In simple words, if you visit your local store and notice more people picking up a particular brand of bread, you can assume that it’s a relatively trusted brand. This group-action will also make you more inclined to this product.
While this is no assurance that the bread will work for you, this movement is an indicator. This pattern is precisely how volume works — just as a guideline or an “indicator.” Here are some approaches:
Market Rise, Volume Rise
For the price of a stock to increase continuously, there also has to be a higher volume. This high volume means that more people are showing enthusiasm towards a particular stock.
The reduction in volume means not many people are interested. If there is a change in the price on a minimal volume of stocks, it means that this stock is not doing very well in the market.
A bullish move in the market is the rise of a stock price because of a raised demand. This movement of the market is called a Bull rise. The opposite of this is called a bear-fall.

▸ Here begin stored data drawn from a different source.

{"formula": "cubic YSc₃Fe", "sg": "Pm-3m", "xc": "DFT-r2SCAN", "heat of formation [eV atom⁻¹]": 0.12}
{"formula": "hexagonal Ba₂Zn₂Sb₂O", "sg": "P6₃/mmc", "xc": "r2SCAN+rVV10", "heat of formation [eV atom⁻¹]": -1.35}
{"formula": "orthorhombic RbKHI₃", "sg": "Cmcm", "xc": "r2SCAN+rVV10", "heat of formation [eV atom⁻¹]": -1.09}
{"formula": "tetragonal IrCuZnGa", "sg": "I-4m2", "xc": "DFT-r2SCAN", "heat of formation [eV atom⁻¹]": -0.27}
near-interface Ga dangling bond backed by three N, SiO2 on the polar faces of Al0.25Ga0.75N, 0.6 Å into the Al0.25Ga0.75N from interface 1, the metal face, (0001), of Al0.25Ga0.75N against SiO2, total charge 0, reaction: Ga• + HF → Ga-F + H by LC-ωPBE (remark: one path at one site in one model; the released atom ends up bonded, not free; an end point may not be fully relaxed; the start is hardly a minimum; not checked against measurements) => relative energy of the initial state (zero: separated neutral dangling bond and HF gas molecule) -0.46 eV
near-interface Ga dangling bond backed by three N, SiO2 on the polar faces of GaN, 0.7 Å into the GaN from interface 1, the Ga face, (0001), of GaN against SiO2, total charge 0, reaction: among the atoms of Ga• + HF, a step that breaks N-Ga, Ga-F and O-H and forms Ga-H, Ga-F and Ga-O by r2SCAN+rVV10 (remark: one path at one site in one model; not checked against measurements) => relative energy of the initial state (zero: separated neutral dangling bond and HF gas molecule) -1.50 eV, energy change from the isolated neutral dangling bond and gaseous HF to the final state -0.31 eV, ΔE_rxn (separated reactants → separated products) 0.50 eV
an As dangling bond (backed by one Al, one Ga and one In) near the interface of Al2O3 on As-terminated In0.5Ga0.5As(001), 1.1 Å into the In0.5Ga0.5As from interface 1, the upper As-terminated (001) face of In0.5Ga0.5As against Al2O3, total charge 0, reaction: among the atoms of As• + HF, a step that breaks F-H and forms As-H by LC-ωPBE (remark: one path at one site in one model; not checked against measurements) => relative energy of the initial state (zero: separated neutral dangling bond and HF gas molecule) 0.09 eV, energy change from the isolated neutral dangling bond and gaseous HF to the final state -0.86 eV, ΔE_rxn (separated reactants → separated products) 0.84 eV
SiO2/Si(110) interface, Si dangling bond (backed by three Si, a centre of the Pb family) near the interface, 0.7 Å into the Si from interface 2, total charge 0, reaction: Si• + HF → Si-F + H by r2SCAN+rVV10 (remark: one path at one site in one model; the released atom ends up bonded, not free; an end point may not be fully relaxed; the path dips below its start; not checked against measurements) => relative energy of the initial state (zero: separated neutral dangling bond and HF gas molecule) 0.11 eV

If the volume of the stocks increases, more people are interested in the share. This action will allow the price of the stock also to shoot up. A volume surge during a price decline will also force the price to go up.
The Reverse Effect
This effect might be slightly harder to wrap your head around.
Let’s assume the price of a stock is taking a long ride and uniformly going higher. So this value is on the upward for many hours, days, or weeks.
If you notice the price-range is starting to reduce and the volume is substantial, we can predict that the price will reverse.
The same is valid for falling prices. If the cost is continually dipping for a long time, and then the volume increase, the stock price is about to surge.
Time Dependence Of Volume
A lot of indicators and factors from any time in the stock-history can give valuable information.
For example, if you notice a stock that has reached a price of $300 many years ago. This is at the cost of $200 today; we can infer that the stock has the potential to reach that peak again.
However, volume is one such indicator that is only effective in its current time. If you look at the volume data of stock from many years ago, it will provide almost no relevance to your existing trade.
Commonly Used Volume Indicators
So far, we have talked about the effects of volume and its simple utility. To fully use volume to your advantage, we used volume indicators.
These are formulas used in charting platforms. They are not strictly a must-have feature, but they can promote better decision making.
Here are some commonly used volume indicators:
On Balance Volume:
In this process, the volume is added when the market has a high closing, and the volume is subtracted when the market has a low finish.
This effect gives the traders an idea of which stocks are accumulated at the end of the day. It can also show the relations between price rise and volume increase, or price reductions and volume decrease.
Chaikin Money Flow:
As we all know, the increase in the price of a stock should also amount to an increase in the volume. So CMF explains the volume when the prices reach one of the peak or low positions of the day.
When the closing price is higher, the volumes of the stocks are on the rise. Similarly, when the closing price is low, the volume at a trade will be low or negative.
Now that you understand all there is about volumes and indicators, it brings us to the question at hand — Are they a surefire way of predicting price patterns?
Unfortunately, there is no such thing as a surefire way of prediction. This study can spot trends and predict the movements of the values. But the actions of the market are not just affected by these five numbers.
However, keeping an eye on these indicators with platforms like Tradingview will ensure that your losses are to a minimum; your odds of a profit are higher.